As we know that the cost of solving a problem on a single processor is the execution time of the fastest known sequential algorithm. A parallel system or a parallel algorithm is said to be cost-optimal when its cost matches the run time of the best known sequential algorithm Ts for the same problem. Or in other words a parallel algorithm is cost optimal if the cost of solving a problem on a parallel computer has the same asymptotic growth (in Θ terms) as a function of the input size as the fastest-known sequential algorithm on a single processing element.
| The run time of the best known sequential algorithm | ≥ | The run time of the parallel algorithm Ts (Cost on parallel algorithm) |
A cost-optimal parallel system has an efficiency of O(1) because the efficiency is the ratio of sequential cost to parallel cost.
Prove that a cost optimal parallel algorithm exists?
If total number of operations performed by the parallel algorithm is of the same complexity class as an optimal sequential algorithm, then a cost optimal parallel algorithm does exist.
For example; consider the example of adding n numbers. Its parallel algorithm performs n/2 additions in first step, n/4 addition in second step, n/8 addition in third step and soon. Thus executes total of (n – 1) additions over ⌈logn ⌉ iterations. Since both the sequential and parallel algorithm for the problem under consideration perform (n – 1) additions, a cost-optimal variant of parallel algorithm exists.
Example 1: Is cost of adding n numbers on n processors is cost optimal?
By the reference of example 2.1 for adding n number on n processing elements has parallel computation time is T(n, p) = O (log n) [in worst case], so the processor-time product will yield the corresponding cost as
C(n, p) = O (n log n) [in worst case].
Since the serial runtime or sequential runtime to operation of adding n numbers is O(n).
By using the condition of cost optimality;
| The run time of the best known sequential algorithm | ≥ | The run time of the parallel algorithm Ts (Cost on parallel algorithm) |
i.e. O(n) ≥ O(n log n)
The above condition is contradictory when we putting the value of n ≥ 11.
Hence, O(n) ≱ O(n log n)
Thus we can say that the cost of adding n numbers on n processors is not cost optimal.
Example 2: Is adding n numbers on p processing elements is cost optimal? When n > p.

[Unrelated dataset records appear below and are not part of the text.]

Relaxed structures: R-3m RbSmSe2(10-14) on Pn-3m Cu2O(110)

2 cells of RbSmSe2(10-14) on 3 of Cu2O(110), with [1-210] along [001]; the film is strained by −1.1% and −3.6% in the plane and +1.1% along its normal. The learned potential PET-MAD placed the film on the substrate, for up to three pairs of terminations. DFT then relaxed up to 6 Å on each side of the interface, with the rest of the substrate held and the rest of the film rigid, and the same atoms of each slab alone.

The interface (96 Cu, 48 O, 12 Rb, 24 Se and 12 Sm atoms), relaxed in r2SCAN+rVV10:
192
Lattice="4.2398 0 0 0 17.9879 0 0 0 53.76" pbc="T T F"
Cu 1.817 3.002 6.594
Cu 1.817 8.998 6.594
Cu 1.817 14.994 6.594
O 0.049 3.002 7.247
O 0.049 8.998 7.247
O 0.049 14.994 7.247
O 2.245 0.005 7.276
O 2.245 6.001 7.276
O 2.245 11.997 7.276
Cu 3.363 1.411 7.405
Cu 3.365 4.595 7.409
Cu 3.363 7.407 7.405
Cu 3.365 10.591 7.409
Cu 3.363 13.403 7.405
Cu 3.365 16.587 7.409
Cu 1.143 0.005 8.723
Cu 1.143 6.001 8.723
Cu 1.143 11.997 8.723
Cu 0.923 2.997 8.91
Cu 0.923 8.993 8.91
Cu 0.923 14.989 8.91
O 0.05 0.005 10.223
O 0.05 6.001 10.223
O 0.05 11.997 10.223
Cu 3.24 1.518 10.266
O 2.153 3.004 10.29
Cu 3.244 4.486 10.261
Cu 3.24 7.514 10.266
O 2.153 9 10.29
Cu 3.244 10.482 10.261
Cu 3.24 13.51 10.266
O 2.153 14.996 10.29
Cu 3.244 16.478 10.261
Cu 1.06 0 11.745
Cu 1.06 2.998 11.745
Cu 1.06 5.996 11.745
Cu 1.06 8.994 11.745
Cu 1.06 11.992 11.745
Cu 1.06 14.99 11.745
O 2.12 0 13.244
Cu 3.18 1.499 13.244
O 0 2.998 13.244
Cu 3.18 4.497 13.244
O 2.12 5.996 13.244
Cu 3.18 7.495 13.244
O 0 8.994 13.244
Cu 3.18 10.493 13.244
O 2.12 11.992 13.244
Cu 3.18 13.491 13.244
O 0 14.99 13.244
Cu 3.18 16.489 13.244
Cu 1.06 0 14.743
Cu 1.06 2.998 14.743
Cu 1.06 5.996 14.743
Cu 1.06 8.994 14.743
Cu 1.06 11.992 14.743
Cu 1.06 14.99 14.743
O 0 0 16.242
Cu 3.18 1.499 16.242
O 2.12 2.998 16.242
Cu 3.18 4.497 16.242
O 0 5.996 16.242
Cu 3.18 7.495 16.242
O 2.12 8.994 16.242
Cu 3.18 10.493 16.242
O 0 11.992 16.242
Cu 3.18 13.491 16.242
O 2.12 14.99 16.242
Cu 3.18 16.489 16.242
Cu 1.06 0 17.741
Cu 1.06 2.998 17.741
Cu 1.06 5.996 17.741
Cu 1.06 8.994 17.741
Cu 1.06 11.992 17.741
Cu 1.06 14.99 17.741
O 2.12 0 19.24
Cu 3.18 1.499 19.24
O 0 2.998 19.24
Cu 3.18 4.497 19.24
O 2.12 5.996 19.24
Cu 3.18 7.495 19.24
O 0 8.994 19.24
Cu 3.18 10.493 19.24
O 2.12 11.992 19.24
Cu 3.18 13.491 19.24
O 0 14.99 19.24
Cu 3.18 16.489 19.24
Cu 1.06 0 20.739
Cu 1.06 2.998 20.739
Cu 1.06 5.996 20.739
Cu 1.06 8.994 20.739
Cu 1.06 11.992 20.739
Cu 1.06 14.99 20.739
O 0 0 22.238
Cu 3.18 1.499 22.238
O 2.12 2.998 22.238
Cu 3.18 4.497 22.238
O 0 5.996 22.238
Cu 3.18 7.495 22.238
O 2.12 8.994 22.238
Cu 3.18 10.493 22.238
O 0 11.992 22.238
Cu 3.18 13.491 22.238
O 2.12 14.99 22.238
Cu 3.18 16.489 22.238
Cu 1.06 0 23.737
Cu 1.06 2.998 23.737
Cu 1.06 5.996 23.737
Cu 1.06 8.994 23.737
Cu 1.06 11.992 23.737
Cu 1.06 14.99 23.737
Cu 3.267 4.453 25.044
O 2.374 6.071 25.008
Cu 3.122 13.524 24.991
O 3.942 15.169 24.97
O 2.292 11.884 25.095
O 4.172 2.858 25.184
Cu 3.443 7.554 25.182
Cu 3.407 10.435 25.239
Cu 2.869 16.654 25.191
Cu 2.947 1.489 25.341
O 0.305 9.011 25.44
O 1.741 0.097 25.472
Cu 1.147 5.98 26.37
Cu 0.871 15.139 26.371
Cu 1.168 11.957 26.533
Cu 0.854 2.968 26.789
Cu 1.265 9.031 27.047
Cu 0.738 0.248 27.083
O 4.043 5.926 27.607
O 2.193 15.103 27.615
Cu 3.231 13.623 27.709
Cu 2.866 4.526 27.784
Cu 3.101 7.471 27.933
O 4.202 12.1 27.898
Cu 3.15 10.575 28.035
Cu 3.172 16.639 27.967
Cu 2.833 1.671 28.254
O 1.799 3.175 28.328
O 3.889 0.198 28.649
O 2.343 9.017 28.61
Cu 0.939 6.361 29.029
Cu 1.154 15.499 29.11
Cu 0.961 11.439 29.31
Sm 3.278 8.794 30.831
Rb 3.306 4.194 30.977
Sm 3.337 17.923 30.958
Se 1.225 6.847 31.19
Rb 3.256 13.384 31.257
Se 1.106 15.889 31.29
Se 1.197 1.786 31.417
Se 1.22 10.773 31.415
Se 3.29 8.769 33.924
Se 3.295 17.743 34.062
Sm 1.176 1.701 34.305
Rb 1.169 6.202 34.412
Sm 1.169 10.682 34.388
Rb 1.172 15.251 34.471
Se 3.293 3.693 34.551
Se 3.291 12.662 34.561
Se 1.172 1.681 37.294
Se 1.172 10.675 37.294
Sm 3.29 3.563 37.498
Rb 3.291 8.062 37.5
Sm 3.29 12.557 37.498
Rb 3.291 17.056 37.5
Se 1.17 5.449 37.707
Se 1.17 14.443 37.707
Se 3.292 3.581 40.477
Se 3.292 12.575 40.477
Rb 1.171 0.968 40.684
Sm 1.17 5.463 40.681
Rb 1.171 9.962 40.684
Sm 1.17 14.457 40.681
Se 3.289 7.349 40.89
Se 3.289 16.343 40.89
Se 1.172 5.376 43.587
Se 1.172 14.37 43.587
Rb 3.293 2.842 43.84
Sm 3.29 7.26 43.803
Rb 3.293 11.836 43.84
Sm 3.29 16.253 43.803
Se 1.169 0.24 43.917
Se 1.169 9.234 43.917
Sm 1.167 0.277 46.674
Se 3.292 7.297 46.682
Sm 1.167 9.271 46.674
Se 3.292 16.291 46.682
Se 3.289 2.046 47.185
Rb 1.175 4.701 47.199
Se 3.289 11.04 47.185
Rb 1.175 13.695 47.199

The strained slab of R-3m RbSmSe2(10-14) alone (12 Rb, 24 Se and 12 Sm atoms), relaxed in r2SCAN+rVV10:
48
Lattice="4.2398 0 0 0 17.9879 0 0 0 30.24" pbc="T T F"
Rb 3.08 4.381 6.931
Rb 3.079 13.375 6.931
Se 0.96 6.979 6.956
Se 0.96 15.973 6.958
Se 0.96 1.829 7.431
Sm 3.079 8.809 7.447
Se 0.96 10.823 7.431
Sm 3.079 17.802 7.448
Rb 0.959 6.286 10.348
Se 3.079 8.842 10.253
Se 3.079 17.836 10.253
Sm 0.96 1.867 10.361
Sm 0.959 10.861 10.361
Rb 0.96 15.281 10.351
Se 3.079 3.796 10.563
Se 3.079 12.79 10.563
Se 0.96 1.792 13.326
Se 0.96 10.786 13.326
Sm 3.079 3.674 13.53
Rb 3.079 8.173 13.532
Sm 3.079 12.668 13.53
Rb 3.079 17.167 13.532
Se 0.958 5.559 13.739
Se 0.958 14.553 13.739
Se 3.08 3.692 16.51
Se 3.08 12.686 16.51
Rb 0.959 1.079 16.716
Sm 0.959 5.574 16.714
Rb 0.959 10.073 16.716
Sm 0.959 14.568 16.714
Se 3.078 7.459 16.923
Se 3.078 16.453 16.923
Se 0.961 5.487 19.62
Se 0.961 14.481 19.62
Sm 3.078 7.37 19.836
Sm 3.078 16.364 19.836
Se 0.957 0.351 19.949
Rb 3.081 2.953 19.873
Se 0.957 9.345 19.949
Rb 3.081 11.947 19.873
Sm 0.956 0.387 22.706
Se 3.08 7.408 22.714
Sm 0.956 9.381 22.706
Se 3.08 16.402 22.714
Se 3.078 2.157 23.217
Rb 0.963 4.812 23.231
Se 3.078 11.151 23.217
Rb 0.963 13.806 23.231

Proof: Consider the problem of adding n numbers on p processing elements such that p < n and both n and p are powers of 2. We use the same parallel algorithm as use in Example 2.1 for n processors except in this case simulate n processing elements on p processing elements think them as virtual processors. Each of the p processors is now assigned (n/p) virtual processors. The first (log p) of the (log n) steps of the original algorithm are simulated in [(n/p) log p] steps on p processing elements. Subsequent (log n – log p) steps do not require any communication.
The overall parallel execution time now is Θ ((n/p) log p).
To build it more cost optimal fashion, we have to do the following;
- Each processing element locally adds its n / p numbers in time Θ (n / p).
- The p partial sums on p processing elements can be added in time Θ(n /p).
So the parallel runtime of this algorithm is
Tp = Θ ((n/p) + log p).
And the cost = Θ (p × [(n/p) + log p])
[∵Cost is the product of parallel runtime and the number of processing elements used]
= Θ (n + p log p)
As long as n ≈ Θ (p log p),
Hence the cost of this parallel algorithm = Θ (n + n) = Θ (2n) = Θ (n).
To check the cost optimality of this parallel algorithm;

| The run time of the best known sequential algorithm | ≥ | The run time of the parallel algorithm Ts (Cost on parallel algorithm) |
∴ Θ (n) ≥ Θ (n)
The above condition is true. Thus we can say that the cost of adding n numbers on p processing elements is cost optimal.
Let us consider an example n = 16 and p = 4.
The steps leading to the solution are shown below figure;
These simple examples demonstrate that the manner in which the computation is mapped onto processing elements may determine whether a parallel system is cost-optimal. Note, however, that we cannot make all non-cost-optimal systems cost-optimal by scaling down the number of processing elements.